The bills, one of which has received wide support, are designed to circumvent a 1990 U.S. Supreme Court ruling in what is popularly known as the “Peyote case.”

The court ruled 6-3 that two members of an American Indian church could not be exempted from an Oregon law that makes it a crime to possess or use peyote, even though they used it only for sacramental purposes.

It held that so long as a law is neutral on its face, the government may uniformly apply it to all persons, regardless of any burden or prohibition it may place on particular religious practices.

Jewish groups from secular to Orthodox want to thwart the possibility of the courts upholding laws that could potentially limit practices central to religious life.

These include conscientious objection from military service, Jewish circumcision rituals and kosher slaughter, the Anti-Defamation League said in written testimony before the House Judiciary Subcommittee on Civil and Constitutional rights.

Jewish groups have been at the forefront of the effort to create legislation to get around the Supreme Court ruling.

“Without a federal law to restore the liberties denied by the peyote ruling, any religious practice that ever conflicts with governmental regulation in this country would be vulnerable to attack,” said Abba Cohen, director of the Washington office of the Agudath Israel of America.

Since the 1990 ruling, claims made under the First Amendment’s free exercise of religion clause have been “markedly unsuccessful,” the Congressional Research Service said last month in its study of the issue.

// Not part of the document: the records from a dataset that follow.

Computed values

silicon (100)-(2×1) with a single hydrogen on each dimer atom, after adsorbing 1.7 HCl per square nanometre, 1.18 nm² slab cell
functional: r²SCAN+rVV10
remark: a rebuilt layer, which a real surface needn't reach; from a provisional projection
H-Si ICOHP (avg.), added H attached to 1 Si: -6.02 eV
mean ICOBI per H–Si bond, added H with 1 Si neighbors: 0.94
Simulation summary

Q: What does ωB97X-D3(BJ) give for the gas-phase silylation Ti(N(CH3)2)2Cl2 + SiH4 → Ti(N(CH3)2)2(SiH3)Cl + HCl?
A: The Ti-Si bond length in the first product (bond formed by the reaction) is 2.53 Å, the Mayer bond order of the new Ti-Si bond in the first product is 0.92, the partial atomic charge (Hirshfeld) on Ti in product 1 is 0.38 e, the distance between the newly bonded H and Cl atoms in the second product is 1.28 Å and the H–Cl Mayer bond order in the second product (new bond) is 0.99.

First-principles data

compound  theory  activation barrier from reactants adsorbed at infinite separation [eV]
N(CH$_3$)$_2$* + HCOOH* → HN(CH$_3$)$_2$* + HCOO* on Mo(110)  RPBE//rev-vdW-DF2  0.60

Simulation summary

SrCo2Br6 (space group C2/c); r2SCAN+U+rVV10; Co–Br nearest-neighbor distance 2.37 angstrom; Sr–Br nearest-neighbor distance 3.02 angstrom
Mo2RhPt5 (space group Amm2); r2SCAN meta-GGA; spectral position of the reflectivity minimum 580 nm; reflectance at the dip 62 %
BaZnGaF7 (space group P21/c); r2SCAN shifted to the HSE06 gap; energy at which direct absorption first reaches 1 per micrometre 8.32 eV; calculated absorption onset energy minus bandgap 0.91 eV; energy at which direct absorption first reaches 10 per micrometre 9.00 eV; α_direct at λ = 589 nm 0.00 per μm; ideal solar cell efficiency η (thickness L = 0.5 μm, direct absorption) 0.0 %
Mn2CrGa (space group Fm-3m); r2SCAN meta-GGA; local magnetic moment on Mn 3.75 μ_B; local magnetic moment on Cr -3.21 μ_B
TaNbGaC (space group P63mc); r2SCAN meta-GGA; EFG tensor eigenvalue V_zz for C 0.15 ×10²¹ V/m²; asymmetry parameter of the electric field gradient at C 0.00
FeGa2O4 (space group I41/amd); HSE06 hybrid DFT; calculated direct gap E_g^dir 2.16 eV
Sr4AsP2 (space group I-42d); r2SCAN+rVV10; unscreened Drude plasma energy 1.65 eV; ħω of the lowest plasmon 1.38 eV; optical transparency window width ΔE above the plasmon 0.00 eV; opaque-surface solar absorptance α_sol 72 %; VLT (10 nm film) 88 %; energy width ΔE of the hyperbolic window 0.00 eV
KLiMnS2 (space group I-4m2); r2SCAN meta-GGA; DOS effective mass m_d* of the conduction band 3.7 m0; effective density of states in the conduction band at room temperature 1.8e+20 cm⁻³; gap to the next-higher conduction band in the same spin channel 0.09 eV; m_h* 1.2 m0; m*_DOS,h 1.2 m0; VB effective density of states at room temperature 3.1e+19 cm⁻³
CuTi4Se8 (space group F-43m); r2SCAN meta-GGA; cell volume per atom 21.8 Å³ per atom
Pd2SBr2 (space group I41/amd); r2SCAN+rVV10; electron effective mass 1.00 m0
PdSnSe2 (space group Pmn21); r2SCAN meta-GGA; spectral position of the reflectivity minimum 560 nm; reflectance at the dip 48 %
Ti2GeC (space group R-3m); r2SCAN meta-GGA; interband ε_2 at 3 eV 14; interband ε_2 at 5 eV 12
Cu3O2(SeO4) (space group Cmcm); r2SCAN+U; largest sphere-integrated spin magnetic moment 0.66 μ_B; energy of the lowest competing magnetic order relative to the lowest altermagnetic order -26 meV per magnetic atom
Li5YS4 (space group Immm); r2SCAN meta-GGA; electron effective mass 0.57 m0
K2Mg2SbP (space group P4mm); r2SCAN+rVV10; ab-plane hole mass 0.43 m0; m*_h,∥c 28 m0
Yb2AmTaO6 (space group P21/c); r2SCAN meta-GGA; absolute local spin moment on Yb including SOC 0.21 μ_B; absolute local spin moment on Am including SOC 5.53 μ_B; total spin moment M_spin with spin–orbit coupling (SOC) 6.02 μB per formula unit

Calculated properties

We ran PBE on the (0001) face of HgSn3 (P6_3/mmc) (8.2 Å thick) and found that its vacuum work function is 3.79 eV.
When a Ni atom occupying an Al lattice site (Ni(Al)) (site 1 of 3) in AlGaPAs (Fmm2) (25% Ni doping) is calculated with PBEsol, the cell length a is 7.855 Å, the unit-cell edge length b is 7.741 Å, the unit-cell edge length c is 21.94 Å, the average nearest-neighbor distance at the 4-coordinate dopant site is 2.244 Å and the lattice volume change on a per-atom basis is -3.039 %.
As measured, Ge2N2O (Cmc21) has a = 9.312, b = 5.755, c = 5.105 Å (time-of-flight neutron diffraction, on the paper's own axes). We ran PBE on Ge2N2O (Cmc2_1) and found that its cell length a is 9.432 Å, its unit-cell edge length b is 5.838 Å, its unit-cell edge length c is 5.179 Å, its calculated density is 4.408 g/cm³, its mean NN distance is 1.805 Å and its Ge–neighbour distance averaged over the 4 closest atoms is 1.831 Å.
We ran r2SCAN on Ta2NbN3 (P-6) and found that its mean atomic volume is 11.4 Å3/atom.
Calculated properties

Task: estimate the r2SCAN result for FeGa$_2$Sn in #12.
Answer: V/N 20.7 Å3/atom

Task: estimate the r2SCAN result for Ta$_7$Ge in #210 (no spin).
Answer: crystallographic density D$_x$ 15.77 g cm⁻³, E$_{coh}$ per atom 7.60 eV per atom and density of states at the Fermi energy 0.866 per eV per atom

Task: estimate the r²SCAN+rVV10 result for Ga2SiTe5 in C2/m.
Answer: crystallographic density D$_x$ 5.09 g cm⁻³, E$_{hull}$ (compound itself excluded from the hull) 65 meV atom⁻¹ and E$_{coh}$ per atom 3.13 eV per atom

Q: What does HSE06 give for SrAg2F4 in R-3m?
A: The calculated bandgap energy is 2.96 eV.

Task: estimate the HSE06 result for Cs$_2$MnCl$_7$ in #139.
Answer: V/N 32.3 Å3/atom

Q: What does r²SCAN+rVV10 give for InC in Pma2?
A: The crystallographic density D$_x$ is 6.03 g cm⁻³, the E$_{hull}$ (compound itself excluded from the hull) is 15 meV atom⁻¹, the E$_{coh}$ per atom is 5.16 eV per atom and the density of states at the Fermi energy is 0.22 per eV per atom.

Q: What does r2SCAN give for Ti$_3$B$_5$C in #189?
A: The V/N is 8.3 Å3/atom.

Q: What does r²SCAN+rVV10 give for AgTiVO$_5$ in #9?
A: The crystallographic density D$_x$ is 4.66 g cm⁻³, the E$_{hull}$ (compound itself excluded from the hull) is 26 meV atom⁻¹ and the E$_{coh}$ per atom is 5.83 eV per atom.

Task: estimate the r2SCAN result for Mn3BC in Cmcm.
Answer: B$_0$ 178 GPa

Q: What does r2SCAN give for Ba$_5$SrAuScHf$_2$Ti$_2$O$_{18}$ in #119?
A: The B$_0$ is 165 GPa.

Q: What does r²SCAN+rVV10 give for Re$_3$HSe$_4$ in #2?
A: The total magnetic moment per atom is 0.00 μ_B/atom.

Q: What does r2SCAN give for K2Zn3Po4 in P42/mcm (no spin)?
A: The ΔE$_f$ is -0.60 eV per atom.

Task: estimate the r2SCAN result for ScMo(BO$_3$)$_2$ in #148.
Answer: V/N 10.0 Å3/atom

Task: estimate the r²SCAN+rVV10 result for Cu$_2$RuS$_3$ in #7.
Answer: V/N 14.6 Å3/atom

Task: estimate the r²SCAN+U result for NiInGaO4 in P4122.
Answer: ΔE$_f$ -1.81 eV per atom

Q: What does r²SCAN0 give for quartz-type BPO$_4$?
A: The ΔE$_f$ is -2.53 eV per atom.

Task: estimate the r2SCAN result for Ca2In2O5 in Cmcm (no spin).
Answer: ΔE$_f$ -2.45 eV per atom

Task: estimate the HSE06 result for chalcopyrite CdSiAs$_2$.
Answer: calculated bandgap energy 1.51 eV
Experimentally, CdSiAs2 (I-42d) has a band gap of 1.55 eV (chalcopyrite).

Q: What does LDA give for CuBi in #143?
A: The V/N is 22.1 Å3/atom.

Task: estimate the r²SCAN+U result for LiMnRuO4 in P3121.
Answer: calculated bandgap energy 0.00 eV

Q: What does r2SCAN give for Mo$_2$FeCoIrPt$_3$ in #99 (remark: the magnetic order is undecided)?
A: The total magnetic moment per atom is 0.00 μ_B/atom.

Task: estimate the r²SCAN+rVV10 result for Au$_2$SnO$_4$ in #10.
Answer: V/N 17.4 Å3/atom

Q: What does r2SCAN give for Li$_8$LuScTi$_4$Te$_{13}$ in #156?
A: The V/N is 24.9 Å3/atom.

Q: What does r2SCAN give for ZrTi$_2$C in #139?
A: The total magnetic moment per atom is 0.00 μ_B/atom.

Between 1963 and 1990, following a precedent crafted by now-retired Justice William Brennan, the Supreme Court applied various modifications of a “strict scrutiny test” that required the government to prove a compelling state interest on any law that affects a particular religious freedom.

In 1990, Rep. Stephen Solarz (D-N.Y.) introduced a bill, the Religious Freedom Restoration Act, to revive the most stringent version of that test.

His latest version of the bill has 187 cosponsors and appears to have enough votes to gain House approval.

Though representatives of Jewish groups were present at this week’s hearings, none testified. But the subcommittee did hear from Solarz, who is Jewish and who represents a heavily Jewish district in Brooklyn. He provided the hearings with a list of Jewish religious practices that could be endangered without his proposed legislation.

It is too early to predict the bill’s fate in the Senate. President Bush has yet to indicate his views on the issue.

The bill has run into opposition from the powerful U.S. Catholic Conference, which does not want a stringent test applied in cases where a woman claims a religious right to have an abortion, or where a taxpayer claims that government aid to religion violates his or her religious conscience.

The Catholics instead support a bill, the Religious Freedom Act, that would revive the strict scrutiny test but with some exceptions, as introduced by Rep. Christopher Smith (R-N.J.) with 29 co-sponsors.

AGUDAH OPPOSES ALTERNATE LEGISLATION

The Agudah said it opposes the Smith bill because religious rights legislation that could not be used to protect the right to an abortion would “strike directly at the Jewish woman who is required by her faith — under the extraordinary circumstance of a pregnancy putting her at mortal risk — to undergo an abortion.”

There is no Senate version of either the Solarz or Smith bills.

But Jewish groups expect one to be reintroduced from 1990 by Sens. Joseph Biden (D-Del.) and Orrin Hatch (R-Utah).

Despite their anti-abortion position, the Evangelical Christians and Mormons argued that restoration of the Brennan test would do more good than harm.

Dallin Oaks, an apostle in the Mormon church and a former chief justice of the Utah Supreme Court, said his group was “looking to the larger good.”

Oaks dismissed Catholic concerns that the courts may find a religious right to have an abortion or block government help for religion as too “theoretical” at this point.

Rep. Don Edwards (D-Calif.) the subcommittee chairman, told the Jewish Telegraphic Agency after the hearings that “we can’t compromise” the Solarz bill by adding Smith’s alteration because with the change it has little chance of gaining congressional approval.

Edwards added he expects the subcommittee to vote on the Solarz and Smith bills by early June.